Here in full is the script that I used. To run from the command line:

python merge.py SRC DST

where SRC is the path to the source library XML file and DST is the path to the destination library XML file.

from __future__ import print_function
import appscript, plistlib, sys
from pprint import pprint
from urlparse import urlparse

# Mapping from XML attribute to iTunes track properties
#
attributeMap = {'Play Count': 'played_count',
                'Play Date UTC': 'played_date',
                'Skip Count': 'skipped_count',
                'Skip Date': 'skipped_date',
                'Rating': 'rating',
                'Album Rating': 'album_rating',
                'Loved': 'loved',
                'Album Loved': 'album_loved',
                'Disliked': 'disliked',
                'Album Disliked': 'album_disliked'
}

def tryAESet(ae, name, value):
    try:
        ae = getattr(ae, name)
        ae.set(value)
        return True
    except AttributeError as err:
        print('*** failed: track has no property "{}"'.format(name))
    except appscript.reference.commandError as err:
        print('*** failed:', err[0], '-', err.errormessage, int(err))
    return False

def getTrackFile(attributes):
    location = attributes.get('Location')
    if location is None: return ''
    return urlparse(location).path.split('/')[-1]

def makeKey(attributes):
    return (attributes.get('Name'), attributes.get('Album'), attributes.get('Total Time'),
            attributes.get('Size'), getTrackFile(attributes))

def makeSrcMap(srcRoot):
    srcMap = {}
    for trackId, attributes in srcRoot['Tracks'].items():
        if attributes.get('Genre') == 'Voice Memo':
            continue

        itemKey = makeKey(attributes)
        if srcMap.get(itemKey) != None:
            print('*** duplicate itemKey:', itemKey)
            pprint(srcMap[itemKey])
            pprint(attributes)
            continue

        srcMap[itemKey] = attributes
    return srcMap

def copyAttributes(dstRoot, srcMap):
    app = appscript.app('iTunes')
    lib = app.library_playlists['Library']

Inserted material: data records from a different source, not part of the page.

{"compound": "NbPt5Al", "space_group": "P4/mmm", "method": "r²SCAN", "volume [Å³ per atom]": 15.8}
{"compound": "MgPd12Bi3", "space_group": "P4/mmm", "method": "r²SCAN", "volume [Å³ per atom]": 16.7}
{"compound": "Mn3Zn", "space_group": "P4/mmm", "method": "r²SCAN", "volume [Å³ per atom]": 14.5}
{"compound": "zinc metaarsenite", "space_group": "P42/mbc", "experimental value": "ZnAs2O4 (P21/c): volume 14.33 Å³/atom (diffraction)", "method": "r²SCAN", "volume [Å³ per atom]": 14.3}
{"compound": "La6SbAs2S3", "space_group": "C2/m", "method": "r2SCAN+rVV10", "volume [Å³ per atom]": 28.2}
{"compound": "YScNi2Al", "space_group": "Imm2", "method": "r²SCAN", "volume [Å³ per atom]": 17.4}
{"compound": "CsNa2CuO2", "space_group": "Pnnm", "method": "r²SCAN", "volume [Å³ per atom]": 18.9}
{"compound": "Ba8AuBi5", "space_group": "I-4", "method": "r2SCAN+rVV10", "volume [Å³ per atom]": 41.8}
{"compound": "YAu3", "space_group": "Fm-3m", "method": "r²SCAN", "volume [Å³ per atom]": 20.1}
{"compound": "MgCd(AsO4)F", "space_group": "C2/c", "method": "r²SCAN", "volume [Å³ per atom]": 11.9}
{"compound": "Ni3Pd4", "space_group": "C2/m", "method": "r²SCAN", "volume [Å³ per atom]": 13.3}
{"compound": "Ca2Pt2In3Sn", "space_group": "Cm", "method": "r²SCAN", "volume [Å³ per atom]": 22.6}
{"compound": "Eu2AgSi3", "space_group": "Fddd", "experimental value": "volume 22.85 Å³/atom (diffraction)", "method": "r²SCAN", "volume [Å³ per atom]": 22.2}
{"compound": "AgBiO(SeO4)", "space_group": "C2/c", "method": "r²SCAN", "volume [Å³ per atom]": 16.6}
{"compound": "MnNi5Pt6", "space_group": "Cmmm", "method": "r²SCAN", "volume [Å³ per atom]": 13.4}
{"compound": "Y6Si2Te3S", "space_group": "C2/m", "method": "r2SCAN+rVV10", "volume [Å³ per atom]": 26.4}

Computed values

B2GP-PLYP-D3(BJ)//ωB97X-D3(BJ) predicts that the gas-phase dissociative ionization e⁻ + Rh(NMe2) → Rh + NMe2⁺ + 2 e⁻ (remark: not checked against measurements; a ground state's spin is unsure; an atom's spin-orbit lowering may be too small; the ion is taken intact, though it has a lower isomer) has a thermochemical threshold E$_{th}$(0 K) of 11.01 eV.

CCSD(T)//ωB97X-D3(BJ) gives dissociative ionization of gas-phase SiCl$_{2}$I$_{2}$ by electron impact to give SiCl$_{2}$I⁺ + I + 2e⁻ (remark: not checked against measurements) a thermochemical threshold E$_{th}$(0 K) of 10.52 eV.

r²SCAN-D4//ωB97X-D3(BJ) predicts that electron attachment to an isolated Al(SiH$_{3}$)$_{3}$ molecule with dissociation into neutral Al(SiH$_{3}$)$_{2}$ and the SiH$_{3}$⁻ anion (remark: not checked against measurements) has a thermochemical threshold E$_{th}$(0 K) of 1.39 eV.

r²SCAN-D4//ωB97X-D3(BJ) predicts that the gas-phase ion-pair dissociation e⁻ + WI$_{2}$ → WI⁺ + I⁻ + e⁻ (remark: not checked against measurements) has a thermochemical threshold E$_{th}$(0 K) of 7.84 eV.

CCSD(T)//ωB97X-D3(BJ) gives the gas-phase dissociative electron attachment e⁻ + InMe(tBu) → InMe + tBu⁻ (remark: not checked against measurements) a thermochemical threshold E$_{th}$(0 K) of 0.70 eV.

ωB97M-V//ωB97X-D3(BJ) predicts that the gas-phase ion-pair formation e⁻ + MeNH2 → NHMe⁺ (rearranged) + H⁻ + e⁻ (parent molecule: methylamine) (remark: not checked against measurements) has a thermochemical threshold E$_{th}$(0 K) of 9.37 eV.

CCSD(T)//ωB97X-D3(BJ) predicts that the gas-phase dissociative ionization e⁻ + CoCl2(AsH3) → CoCl(AsH3) + Cl⁺ + 2 e⁻ (remark: not checked against measurements) has a thermochemical threshold E$_{th}$(0 K) of 16.45 eV.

    for trackId, attributes in dstRoot['Tracks'].items():
        if attributes.get('Genre') == 'Voice Memo':
            continue

        itemKey = makeKey(attributes)
        srcItem = srcMap.get(itemKey)
        if srcItem is not None:
            changed = []
            track = None
            for attributeName in ('Play Count', 'Skip Count',
                                  'Rating', 'Album Rating',
                                  'Loved', 'Album Loved',
                                  'Disliked', 'Album Disliked'):
                value = srcItem.get(attributeName)
                if value is not None and track is not 0:
                    if track is None:
                        tracks = lib.tracks[appscript.its.database_ID == attributes['Track ID']].get()
                        if len(tracks) == 1:
                            track = tracks[0]
                        else:
                            track = 0

                    changed.append((attributeName, value))

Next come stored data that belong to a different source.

Computed values

| formula | symmetry | system | method | remark | result | experiment |
|---|---|---|---|---|---|---|
| RbNa2H3 | Immm | +1.5% strain along the [001] axis, no transverse cell relaxation | LDA | - | energy relative to the unstrained cell 0.107 meV/atom; uniaxial stress, positive in tension 0.606 GPa | - |
| MoS2 | P-6m2 | - | AFQMC | - | cohesive energy 5.265 eV/atom | MoS2 (P63/mmc): cohesive energy = 5.18 eV per atom |
| Ba2AuAs | R-3m | - | GGA-PBEsol | doubtful | mean electronic relative permittivity 13.20; long-wavelength refractive index (mean over directions) 3.634 | - |
| Sr2Cd4AlInSi2 | C2 | - | r2SCAN+D4 | - | volume 23.6 Å³/atom | - |
| half-Heusler TiPtGe | - | - | GGA-PBEsol | - | bulk modulus 168 GPa | - |
| TiSiC2 | R3m | +1% equibiaxial strain in (0001) | r²SCAN | - | theoretical smallest direct gap 1.436 eV | - |
| Li2CdSnBr6 | R3 | - | GGA-PBEsol | - | volume 26.7 Å³/atom | - |
| SrCa2Te3 | P-3m1 | - | r²SCAN | - | volume 34.3 Å³/atom | - |
| In2GaSbAs2 | Imm2 | - | r²SCAN | - | density 5.537 g/cm³; mean distance to the nearest neighbour 2.556 Å; lattice constant a 4.326 Å; lattice constant b 12.91 Å; lattice constant c 6.135 Å; mean distance from the Sb site to its 4 nearest neighbours 2.737 Å | - |
| ZnHgIn2F10 | P-1 | - | PET-MAD-S 1.6 (machine-learned potential) | - | energy of formation -2.46 eV/atom | - |
| TiWS2Te2 | P-6m2 | - | HSE | doubtful: it includes the strain energy of another functional's geometry | energy of formation -0.70 eV/atom | - |
| Y2AgGa | P4/mmm | same cell size and shape as Y2CuGa | MS2 | - | density of states within about 0.2 eV of the Fermi level 0.637 states/eV per atom; mean Fermi velocity 3.748 10⁵ m/s | - |
| Pd7PtB4 | Cm | - | r²SCAN | - | energy of formation -0.30 eV/atom | - |
| Cs2AlH5 | P4/mmm | - | HSE12 | - | lowest optical phonon at the zone centre (negative if imaginary) 44.37 cm⁻¹ | - |
| Sn5Pb3Si2 | Cm | on the lattice of Sn5Ge3Si2 | GGA-PBEsol | - | density of states within about 0.2 eV of the Fermi level 0.095 states/eV per atom | - |
| InAl4As4P | R3m | - | GGA-PBEsol | doubtful | mean electronic relative permittivity 10.02; mean lattice thermal conductivity at 300 K 18.25 W/(m K); lattice thermal conductivity across the c axis at 300 K 23.36 W/(m K); lattice thermal conductivity along the c axis at 300 K 8.042 W/(m K); mean lattice thermal conductivity at 300 K with a single isotope of each element 18.26 W/(m K); long-wavelength refractive index (mean over directions) 3.165 | - |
First-principles data

We ran r2SCAN on cubic VFeSb and found that its magnetic moment per atom is 0.0 μ_B/atom.
We ran r²SCAN+U+rVV10 on NiZrF7 (#9) (remark: the magnetic order is undecided) and found that its magnetic moment per atom is 0.3 μ_B/atom.
We ran r²SCAN+U on AlMoO3 (#148) and found that its magnetic moment per atom is 0.0 μ_B/atom.
We ran r2SCAN on Fe2Co3Al (#65) and found that its magnetic moment per atom is 1.7 μ_B/atom.
We ran r2SCAN on BaGa4 (#139) and found that its magnetic moment per atom is 0.0 μ_B/atom.
We ran r2SCAN on FeTiN (P4/nmm) and found that its magnetic moment per atom is 0.0 μ_B/atom.
We ran r2SCAN on TiSi2N4 (P-3m1) and found that its magnetic moment per atom is 0.0 μ_B/atom.
We ran r²SCAN+rVV10 on copper(I) iodide (#11) and found that its magnetic moment per atom is 0.0 μ_B/atom.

                    if 'Count' in attributeName:
                        if tryAESet(track, attributeMap[attributeName], value):
                            attributeName = attributeName.split()[0] + ' Date'
                            if attributeName.startswith('Play'):
                                attributeName += ' UTC'
                            tmp = srcItem.get(attributeName)
                            if tmp is not None:
                                tryAESet(track, attributeMap[attributeName], tmp)

                    elif 'Rating' in attributeName:
                        if srcItem.get(attributeName + ' Computed') != True:
                            tryAESet(track, attributeMap[attributeName], value)

                    elif 'Loved' in attributeName or 'Disliked' in attributeName:
                        try:
                            tryAESet(track.attributeMap[attributeName], value)
                        except AttributeError as err:
                            print('*** track has no attribute "{}"'.format(attributeName))

            if len(changed) > 0:
                print('-- updated', itemKey[:2], changed)

def merge(srcPath, dstPath):

    print('-- loading', srcPath)
    srcRoot = plistlib.readPlist(srcPath)

    srcMap = makeSrcMap(srcRoot)
    print('-- found', len(srcMap), 'tracks with metadata')

    print('-- loading', dstPath)
    dstRoot = plistlib.readPlist(dstPath)

    copyAttributes(dstRoot, srcMap)

if __name__ == '__main__':
    merge(sys.argv[1], sys.argv[2])